● **Required action**: List every person mentioned by name in the text on revisionism and Soviet history, its heading included, in order of first appearance and in the form given there.

● **Page text**:
Revisionism, Ron Suny, and the Nation
In the 1970s a tendency called “revisionism” began pushing back on the then mainstream Sovietology in US and European universities. Lewis Seiglebaum, Moshe Lewin, and other revisionists, even if not Marxists themselves, embraced Marxism as a legitimate subject worthy of serious engagement on its own terms. Socialist states were no different: instead of using their study to further US foreign policy goals, they should be investigated in more honest ways. These approaches pushed revisionists to oppose using the totalitarian model and to support US détente with the USSR. They added social texture and detail to a Soviet story told too often in broad strokes. Leading revisionist of Soviet history Sheila Fitzpatrick wrote a book in 1974 entitled Education and Social Mobility in the Soviet Union, 1921-1934 that explored the upward social mobility of workers in the early Stalin years. In the book she argued that for the beneficiaries of the Soviet system under Stalin “this seemed a real-life fulfillment – however distorted, from the standpoint of Marxist theory – of the promise that the Revolution would bring workers to power.”

● **Study material**:

Values estimated by a neural network for possibly hypothetical materials (not first-principles results)

crystal & symmetry & theory & E$_{coh}$ per atom [eV per atom] \\
\hline
trigonal Ag$_2$AlO$_2$ & P$\bar{3}$m1 & ML-r2SCAN & 4.63 \\
monoclinic PtSb$_2$S$_4$ & P2$_1$/c & ML-r²SCAN+rVV10 & 3.78 \\
monoclinic Ba$_2$GeO$_5$ & P2$_1$/m & ML-r2SCAN & 5.12 \\
La4ZrIn3 & P4/mmm & ML-r2SCAN & 3.99 \\
Hf3Re2Mn5 & Cm & ML-r2SCAN & 5.29 \\
monoclinic Cs$_2$CaP$_2$S$_6$ & C2/m & ML-r²SCAN+rVV10 & 3.89 \\
Hf16Sn31As & C2 & ML-r2SCAN & 4.59 \\
monoclinic Pd$_5$Ge & P2$_1$/m & ML-r2SCAN & 4.37 \\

1. ML Bi₂Te₃ on a Pd (110) electrode: ML-r²SCAN+rVV10 work of separation without relaxation 2.6 J/m2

Learned estimates of DFT results for real and hypothetical materials (not calculations)

- SrRuNi2 (Amm2): ML-r²SCAN plasma energy 2.79 eV
- La<sub>3</sub>RuSn<sub>2</sub> intermetallic (Pnma): ML-HSE predicted band gap 0.00 eV
- Be2SiO4 (Pnma): ML-r²SCAN (remark: without LO-TO splitting) highest phonon wavenumber at q = 0 (without LO–TO splitting) 1096 cm-1
- NpTe<sub>2</sub>I<sub>2</sub> (C2/m), (40-1) slab, from the bulk band edges: ML-r²SCAN+rVV10 E<sub>vac</sub> − E<sub>VBM</sub> 5.62 eV
- Lu2Fe2O3Se2 (I4/mmm), at 300 K: ML-r²SCAN lattice thermal conductivity without isotope scattering 3.07 W m⁻¹ K⁻¹
- sodium lithium cadmium chloride NaLiCdCl<sub>4</sub> (P-4m2): ML-r²SCAN hole effective mass m<sub>h</sub>* 2.74 m0
- amorphous Se<sub>2</sub>S<sub>3</sub>: ML-r²SCAN+D3 (remark: a learned potential made the glass) predicted band gap excluding tail states 2.11 eV
- Pr<sub>2</sub>SiO<sub>4</sub>(CN<sub>2</sub>) (P-1): ML-r²SCAN ε<sub>inf</sub> 3.76
- amorphous silver-sulfur (15 at.% Ag and 85 at.% S): ML-r²SCAN+rVV10 (remark: a learned potential made the glass) formation energy per atom (E<sub>form</sub>) 0.12 eV per atom
- Hf<sub>2</sub>ScAl<sub>3</sub>Zn<sub>6</sub>Co<sub>2</sub> (Immm): ML-r²SCAN plasma energy 2.82 eV
- amorphous In69Te31 oxide: ML-r²SCAN+rVV10 (remark: a learned potential made the glass) tensile modulus 80 GPa
- LiNi12In28 (Pmmm): ML-r²SCAN bulk modulus K 84 GPa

● **Written response**: Ron Suny; Lewis Seiglebaum; Moshe Lewin; Sheila Fitzpatrick; Stalin